WW II veteran wants memorial in Troy, N.Y., the `Home of Uncle Sam'
Friday, July 4th 2003, 12:00 am
News On 6
TROY, N.Y. (AP) _ He was an entrepreneur in this Hudson River city who evolved into the lanky, bearded man in a red-white-and-blue suit. Americans call him ``Uncle'' and people worldwide recognize him as a symbol of the USA.
But the city that calls itself the ``Home of Uncle Sam'' contains few clues about Samuel Wilson. People in the visitor center who ask about Wilson are merely pointed to his well-kept grave and given a pamphlet penned and paid for by a World War II veteran who wants to do more.
``He's our symbol. It's mind-boggling something wasn't done,'' said George Jacques III, 79, who fought at Iwo Jima. ``It would be a tremendous tourism attraction, if we had something to show.''
Born in Menotomy (now Arlington), Mass., Wilson moved to Troy in 1789 with one of his 12 siblings and started a brickyard, which made the materials for the city's first courthouse and jail. He opened a meatpacking business in 1793 and shipped beef and produce _ grown in his orchards _ down the Hudson in his sloops.
Wilson, a city and church leader and employer of 200 people, was known as ``Uncle Sam.''
During the War of 1812, he was contracted to supply meat to troops in New York and New Jersey. When soldiers stationed down the road in Greenbush saw ``U.S.'' stamped on the sides of Wilson's wood barrels, they joked that it stood for Uncle Sam. Most had never considered the initials of their new nation, or so the story goes.
Wilson died July 30, 1854, at age 88, but artists made his nickname forever synonymous with the U.S. Best known for creating the icon are political cartoonist Thomas Nast, who drew a long-limbed, bearded Uncle Sam in the late 1800s, and James Montgomery Flagg, painter of the World War I recruiting poster with a pointing, red-white-and-blue-clad Uncle Sam, eyes blazing, and the words ``I want you for U.S. Army.''
In 1961, Congress passed a resolution declaring Wilson the forefather of the Uncle Sam symbol.

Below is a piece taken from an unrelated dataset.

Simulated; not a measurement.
{"material": "rutile TiO₂ with 1 La for Ti and 1 V for Ti in 8 formula units, in the lowest arrangement found, stress-free", "wanted": "its permittivity, soft modes and gap, as a capacitor's dielectric", "series": ["rutile TiO₂ with 1 M for Ti and 1 V for Ti in 8 formula units, in the lowest arrangement found, stress-free: M changes", "rutile TiO₂ with 1 La for Ti in 8 formula units, made neutral, in the lowest arrangement found, stress-free: what makes it neutral changes", "rutile TiO₂ with 1 La for Ti and 1 M for Ti in 8 formula units, in the lowest arrangement found, stress-free: M changes", "rutile TiO₂ with n times 1 La for Ti and 1 V for Ti, in the lowest arrangement found, stress-free: the share changes"], "method": "Plane-wave PAW DFT in VASP 6.6.1 (a patched build, r10), at 0 K and without spin, in a neutral periodic cell, Ti₆LaVO₁₆. It has a cutoff of 600 eV, mostly the GW potentials, a correction for Pulay stress, and 16 k-points, moved a quarter of a step off Γ. The learned potential PET-MAD relaxed all 4 distinct arrangements of the added and missing atoms. It then searched for distortions from 37 shaken starts, and PBEsol relaxed its lowest 3 minima and went on from the lowest. As the cell repeats, its added La and V atoms form endless rows of sites under 4.7 Å apart. Each functional relaxed the atoms and the lattice itself, and went on downhill wherever a vibration at Γ was unstable, alone or with a strain, whose stiffness was taken from the learned potential. So only distortions with this cell's period were tried. Force constants are by central differences: along all 69 directions in PBEsol, and along the soft and polar ones (15 in r²SCAN+rVV10 and 15 in the LDA) in the others, with PBEsol's between the rest. Optical permittivities and Born charges are by perturbation theory, which VASP doesn't have for meta-GGAs. So each permittivity that is labelled r²SCAN+rVV10 has that functional's structure and forces, but PBEsol's optical part and Born charges on that structure. For fields of 1 MV/cm, the atoms are relaxed at fixed strain under the field's forces on their zero-field Born charges, with the symmetry that the field leaves. Gaps are on a finer mesh through Γ. A hybrid's is for the r²SCAN+rVV10 structure, as PBEsol's gap there plus the hybrid's change from it on a coarse mesh. The dielectric-dependent hybrid is PBE0 with its share of exact exchange set to 1 over PBEsol's mean optical permittivity there.", "definitions": "Permittivities are relative and at fixed strain, for one domain with classical ions at 0 K, and have no part from moving walls, hopping defects or carriers. a, b and c are the conventional axes of the ideal rutile structure, as this cell deforms them. Where it shears them, values along a, b and c are along the three perpendicular directions that lie nearest to them. A mean is a third of the trace. A numerical range is for every force constant being 0.1 eV/Å² stiffer or softer, and a permittivity is given as over a value where a direction that carries a dipole is too flat to resolve. The permittivity between two fields is the change in electric displacement over the change in field, each applied to the relaxed cell. An axis's soft mode is the lowest transverse vibration that gives at least a tenth of the ions' permittivity along it, or else the one that gives most. A negative frequency is an imaginary one. A polar distortion is one that allows a polarisation which the ions on their ideal sites wouldn't, and may be only a dopant's off-centring. Shifts are from the nearest ideal sites, less the anions' mean shift. Their polarisation has no part from the electrons, and includes that of the atoms that move around a dopant or vacancy, which isn't ferroelectricity. Space groups hold within 0.012 Å, and coordinations are Hoppe's effective ones. A cell's framework is the bonds of the cations on Ti's sites, up to 1.3 times each one's mean length. The cell counts as its phase while it keeps most of the ideal framework's bonds, gains few others, and keeps roughly its shape, so it may be tilted, distorted, or rebuilt around a dopant.", "known_errors": ["Against measurements, where the first method is judged by marks that were set beforehand. In these checks alone, a cell with any polar distortion counts as having a 1/ε of 0, since none of the measured crystals is ferroelectric.", "1/ε of rutile, anatase, SnO₂ and GeO₂ at room temperature, in r²SCAN+rVV10, PBEsol and the LDA: 7 values are off by a mean 27%, 31% and 21%, or with signs −23%, −31% and −19% (mark 20%). That misses.", "1/ε of rutile, titanates and BaZrO₃ under 50 K, in r²SCAN+rVV10, PBEsol and the LDA: 6 values are off by a mean 32%, 49% and 32%, or with signs −27%, −49% and −2.0% (mark 20%). That misses.", "1/ε between undoped oxides or their axes, in r²SCAN+rVV10, PBEsol and the LDA: 20 changes are off by 23%, 24% and 25% of their mean size (mark 50%); the sign is right in 20, 20 and 20 of 20 (mark 80%). That passes. Scored again afterwards, with each polar cell's own permittivity: 20 changes are off by 24%, 26% and 25% of their mean size; the sign is right in 20, 19 and 20 of 20.", "1/ε with doping or alloying, in rutile, perovskites and MgO, where Al in rutile has only a sign, in r²SCAN+rVV10, PBEsol and the LDA: 7 changes are off by 132%, 122% and 137% of their mean size (mark 50%); the sign is right in 8, 6 and 7 of 10 (mark 80%). That misses. Scored again afterwards, with each polar cell's own permittivity: 7 changes are off by 62%, 72% and 62% of their mean size; the sign is right in 8, 7 and 7 of 10.", "SrTiO₃'s permittivity between ±1 MV/cm at room temperature, from a fit that is probably extrapolated, and which of two directions in rutile a field lowers more, in r²SCAN+rVV10, PBEsol and the LDA: 1 value is off by 39%, 54% and 17%, or with signs 39%, 54% and 17% (mark 30%); the sign is right in 1, 1 and 1 of 1 (mark 100%). That misses.", "Undoped oxides' soft modes at room temperature, in r²SCAN+rVV10, PBEsol and the LDA: 11 values are off by a mean 17%, 27% and 15%, or with signs −14%, −27% and −9% (mark 15%). That misses.", "Undoped oxides' lattice constants at room temperature, in r²SCAN+rVV10, PBEsol and the LDA: 12 values are off by a mean 0.2%, 0.3% and 1.2%, or with signs −0.2%, −0.3% and −1.2% (mark 0.5%). That passes.", "Undoped oxides' optical permittivity, which for the first method is PBEsol's on its structure, in r²SCAN+rVV10, PBEsol and the LDA: 7 values are off by a mean 15%, 16% and 15%, or with signs 15%, 16% and 15% (mark 10%). That misses.", "Undoped oxides' gaps, mostly optical ones, in HSE06, the dielectric-dependent hybrid, r²SCAN+rVV10, PBEsol and the LDA: 18 values are off by a mean 8%, 6%, 29%, 42% and 40%, or with signs −2.6%, 3.0%, −29%, −42% and −40% (mark 10%); 11 changes are off by 38%, 20%, 38%, 48% and 43% of their mean size (mark 50%); the sign is right in 10, 11, 10, 9 and 10 of 11 (mark 80%). That passes.", "Undoped rutile TiO₂ is much too soft here. Its permittivity in r²SCAN+rVV10 is about 270 along a and 440 along c, against a measured 90 and 167 at room temperature, and 115 and 251 at 4 K (Samara and Peercy). So it probably turns polar too readily with strain or dopants. In PBEsol even the stress-free crystal distorts, by its vibration at (½, ½, ¼), which the real one doesn't.", "A ferroelectric cell's permittivity is that of one frozen domain. So a dopant or strain that makes it more polar can lower it here, and yet raise it at room temperature, by bringing the Curie point nearer. No such permittivity has a check against measurements.", "A finer k-mesh moved a soft mode's force constant by up to 0.1 eV/Å² in rutile, anatase and SrTiO₃, which is about 3% of a permittivity of 100, and 30% of one of 1,000. Equivalent axes can differ by as much. Four cases were repeated whole on finer meshes, which moved their gaps by under 1%.", "In the first 63 repeats in Quantum ESPRESSO, with other potentials, PBEsol's 1/ε differed by a median 3%. Soft crystals differed more: KTaO₃'s permittivity was about 330 here and 2,500 there, and BaO's 109 and 75.", "A doped cell is one arrangement, and not an average over them. In r²SCAN+rVV10, another shape of cell moved the permittivity of rutile Ti₆Al₂O₁₅ along c from 151 to 67. In PBEsol it moved the energy of quasi-random Ti₂Ga₃Ta₃O₁₆ by 75 meV per formula unit, more than its distance from anatase, and its gap from 1.75 to 2.30 eV. Dissolving Al₂O₃ in rutile costs 1.30 eV in its cell of 16 formula units, 20% less than in those of 8, 12 and 24. So the arrangement, and the cell's shape, can decide the sign of a change, and of a trend with the share."], "doubts": ["Some of these results are doubtful; see the notes after them."], "static_permittivity_along_a_b_c": {"r²SCAN+rVV10": [33.3, 34.3, 36.4], "PBEsol": [32.7, 33.8, 38.7], "LDA": [31.2, 31.9, 41.7]}, "mean_static_permittivity": {"r²SCAN+rVV10": 34.7, "PBEsol": 35.1, "LDA": 34.9}, "principal_static_permittivities": {"r²SCAN+rVV10": [17.9, 36.2, 49.9], "PBEsol": [17.2, 38.5, 49.5], "LDA": [17.6, 41.4, 45.8]}, "optical_permittivity_along_a_b_c": {"PBEsol on the r²SCAN+rVV10 structure": [5.66, 5.62, 6.32], "PBEsol": [5.53, 5.49, 6.26], "LDA": [5.79, 5.74, 6.49]}, "along c (the most polarisable axis in PBEsol)": {"static_permittivity's_numerical_range": {"r²SCAN+rVV10": [35.4, 37.6], "PBEsol": [37.3, 40.2], "LDA": [39.9, 43.9]}, "permittivity_between_fields_of_±1_MV_per_cm": {"r²SCAN+rVV10": 36.3, "PBEsol": 38.8, "LDA": 41.6}, "polarisation_gained_in_each_field_uC_per_cm2": {"r²SCAN+rVV10": [3.09, 3.16], "PBEsol": [3.27, 3.42], "LDA": [3.5, 3.69]}, "energy_stored_in_each_field_J_per_cm3": {"r²SCAN+rVV10": [1.54, 1.58], "PBEsol": [1.61, 1.73], "LDA": [1.73, 1.85]}}, "soft_mode_along_a_b_c_per_cm": {"r²SCAN+rVV10": [244, 66, 109], "PBEsol": [246, 67, 101], "LDA": [255, 64, 100]}, "its_share_of_the_ions'_permittivity": {"r²SCAN+rVV10": [0.12, 0.13, 0.27], "PBEsol": [0.17, 0.13, 0.32], "LDA": [0.16, 0.14, 0.35]}, "the_cell's_lowest_and_highest_optical_vibration_per_cm": {"PBEsol": [53, 866]}, "gap_eV": {"r²SCAN+rVV10": 2.53, "PBEsol": 2.21, "LDA": 2.13, "HSE06": 3.71, "dielectric-dependent hybrid": 3.73}, "dielectric-dependent_hybrid's_share_of_exact_exchange": 0.171, "space_group": {"r²SCAN+rVV10": "P1, with a polar distortion", "PBEsol": "P1, with a polar distortion", "LDA": "P1, with a polar distortion"}, "a_b_c_A": {"r²SCAN+rVV10": [4.824, 4.84, 3.098], "PBEsol": [4.874, 4.897, 3.074], "LDA": [4.781, 4.801, 3.051]}, "angles_deg": {"r²SCAN+rVV10": [91.0, 89.3, 98.1], "PBEsol": [91.4, 89.0, 99.2], "LDA": [91.1, 89.3, 97.8]}, "volume_per_formula_unit_A3": {"r²SCAN+rVV10": 35.81, "PBEsol": 36.21, "LDA": 34.69}, "mean_polar_shift_of_Ti_along_a_b_c_A": {"r²SCAN+rVV10": [0.031, -0.024, 0.056], "PBEsol": [0.046, -0.042, 0.044], "LDA": [0.037, -0.026, 0.042]}, "polarisation_of_the_ions'_shifts_by_formal_charges_uC_per_cm2": {"r²SCAN+rVV10": 15.2, "PBEsol": 17.6, "LDA": 16.2}, "what_explains_them_in_r²SCAN+rVV10": {"by_element": {"Ti": {"mean_bond_A": 1.909, "shortest_bond_A": 1.765, "coordination": 5.0, "largest_shift_A": 0.57, "mean_PBEsol_born_charge_along_a_b_c_e": [5.21, 5.23, 6.11]}, "La": {"mean_bond_A": 2.38, "shortest_bond_A": 2.313, "coordination": 6.0, "largest_shift_A": 0.23, "mean_PBEsol_born_charge_along_a_b_c_e": [4.35, 4.19, 5.79]}, "V": {"mean_bond_A": 1.744, "shortest_bond_A": 1.662, "coordination": 3.7, "largest_shift_A": 0.43, "mean_PBEsol_born_charge_along_a_b_c_e": [4.9, 4.65, 5.3]}, "O": {"largest_shift_A": 0.57, "mean_PBEsol_born_charge_along_a_b_c_e": [-2.53, -2.51, -2.98]}}, "framework's_bonds": {"ideal": 48, "lost": 5, "new": 1}, "valence_edge": {"over_the_mean_potential_at_the_oxygen_cores_eV": 122.59, "elements'_shares": {"O": 0.98}}, "conduction_edge": {"over_the_mean_potential_at_the_oxygen_cores_eV": 125.12, "elements'_shares": {"Ti": 0.49, "V": 0.42, "O": 0.09}}}, "changes": {"from": "rutile TiO₂, stress-free", "1000 over the mean static permittivity": {"r²SCAN+rVV10": 25.7, "PBEsol": 26.4, "LDA": 24.5, "methods_agree_on_the_sign": "yes"}, "the permittivity between fields of ±1 MV/cm along the most polarisable axis": {"r²SCAN+rVV10": -267.7, "PBEsol": -376.2, "LDA": -230.4, "methods_agree_on_the_sign": "yes"}, "the gap, in eV": {"r²SCAN+rVV10": 0.32, "PBEsol": 0.34, "LDA": 0.29, "HSE06": 0.31, "dielectric-dependent hybrid": 0.73, "methods_agree_on_the_sign": "yes"}}, "r²SCAN+rVV10_structure": {"cell_A": [[4.473, 4.488, -0.014], [5.152, -5.167, 0.066], [-4.847, 0.392, -6.222]], "fractional_positions": {"Ti": "0.3919 0.8083 0.7731; 0.8681 0.4343 0.7326; 0.2439 0.2416 0.4805; 0.6251 0.1836 0.2411; 0.0165 0.0126 0.0232; 0.4650 0.4279 0.9447", "La": "0.0964 0.6367 0.2562", "V": "0.7743 0.8120 0.5517", "O": "0.3442 0.1734 0.7052; 0.3731 0.5505 0.7450; 0.0729 0.7563 0.5768; 0.4890 0.7573 0.5562; 0.1212 0.2947 0.2385; 0.1289 0.9586 0.2509; 0.1768 0.4863 0.9501; 0.8828 0.0634 0.7652; 0.8776 0.6958 0.7692; 0.5487 0.2678 0.4802; 0.9351 0.2714 0.4819; 0.6086 0.4031 0.1978; 0.3173 0.9928 0.0126; 0.7012 0.9910 0.0128; 0.6864 0.8110 0.3229; 0.7551 0.4695 0.9315"}}, "notes_on_the_results": {"doubts": ["The rutile cell is partly rebuilt, since its framework has 1 bond that the ideal phase lacks.", "In r²SCAN+rVV10, PBEsol and the LDA the cell is polar, so its permittivity may be a frozen ferroelectric's, and far from that at room temperature."]}, "run_times": ["a search with the learned potential PET-MAD, 3 runs (24 atoms): 100 to 129 s each on 16 vCPUs (AMD EPYC, Intel Xeon).", "PBEsol relaxation in VASP, 16 runs (24 atoms): 137 to 1,314 s each on 16 vCPUs (AMD EPYC, Intel Xeon).", "PBEsol forces on displaced atoms in VASP, 18 runs (24 atoms): 925 to 1,700 s each on 16 vCPUs (AMD EPYC, Intel Xeon).", "r²SCAN+rVV10 relaxation in VASP, 5 runs (24 atoms): 420 to 1,471 s each on 16 vCPUs (AMD EPYC, Intel Xeon).", "PBEsol permittivity and Born charges by perturbation theory in VASP, 3 runs (24 atoms): 1,209 to 1,886 s each on 16 vCPUs (AMD EPYC).", "r²SCAN+rVV10 forces on displaced atoms in VASP, 12 runs (24 atoms): 997 to 2,074 s each on 16 vCPUs (AMD EPYC).", "r²SCAN+rVV10 relaxation under constant forces in VASP, 2 runs (24 atoms): 1,244 to 1,720 s each on 16 vCPUs (AMD EPYC).", "r²SCAN+rVV10 levels on a fine mesh in VASP (24 atoms): 621 s on 16 vCPUs (Intel Xeon).", "PBEsol relaxation under constant forces in VASP, 2 runs (24 atoms): 323 to 515 s each on 16 vCPUs (AMD EPYC).", "PBEsol levels on a fine mesh in VASP, 4 runs (24 atoms): 239 to 609 s each on 16 vCPUs (AMD EPYC, Intel Xeon).", "LDA relaxation in VASP, 3 runs (24 atoms): 145 to 874 s each on 16 vCPUs (AMD EPYC).", "LDA forces on displaced atoms in VASP, 7 runs (24 atoms): 135 to 940 s each on 16 vCPUs (AMD EPYC, Intel Xeon).", "LDA permittivity and Born charges by perturbation theory in VASP (24 atoms): 3,645 s on 16 vCPUs (AMD EPYC).", "LDA relaxation under constant forces in VASP, 2 runs (24 atoms): 224 to 249 s each on 16 vCPUs (Intel Xeon).", "LDA levels on a fine mesh in VASP (24 atoms): 484 s on 16 vCPUs (AMD EPYC).", "HSE06 single point in VASP, 3 runs (24 atoms): 704 to 1,030 s each on 32 vCPUs (AMD EPYC).", "dielectric-dependent hybrid single point in VASP (24 atoms): 570 s on 32 vCPUs (Intel Xeon).", "a search with the learned potential PET-MAD (24 atoms): 265 s on 32 vCPUs (AMD EPYC)."]}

A decade later, the home where Wilson died _ his third and the last still standing in Troy _ was demolished.
A historical marker near the Hudson tells where Wilson kept his sloops, but a bridge ramp hides it from view.
``There's just nothing left,'' said Fred Polnisch, 67, of Clifton Park, who recently joined Jacques' quest. ``It would be neat to have something to go and see about Uncle Sam.''
Jacques, who retired in 1984 from the Watervliet Arsenal, decided three years ago that Troy needed an Uncle Sam museum to draw tourists.
``This thing must be done,'' he said. ``It's just got a hold on me.''
As part of his research, Jacques traveled to Arlington, Mass., and Mason, N.H., where Wilson lived with his family before moving to Troy. His boyhood home in Mason still stands.
Jacques, a former draftsman, designed a 4,000-square-foot Uncle Sam Memorial and Veteran's Hall of Valor, then built a scale model displayed in the front window of Troy Pub & Brewery.
Jacques spent $860 printing 2,500 brochures, with a map of 10 ``points of interest'' and a timeline of Wilson's life. The brochure is a city first, said Thomas Carroll, executive director of the Hudson Mohawk Industrial Gateway, which runs the Troy visitor center.
``We get a steady trickle of people wanting to come here and find out about Uncle Sam,'' he said. ``I'd love to see more Uncle Sam things here. But there are only so many hours in a day and dollars in a wallet.''
Jacques' model would cost more than $500,000 to build, according to an April 2002 estimate. Half a dozen people have joined an association he formed to raise money.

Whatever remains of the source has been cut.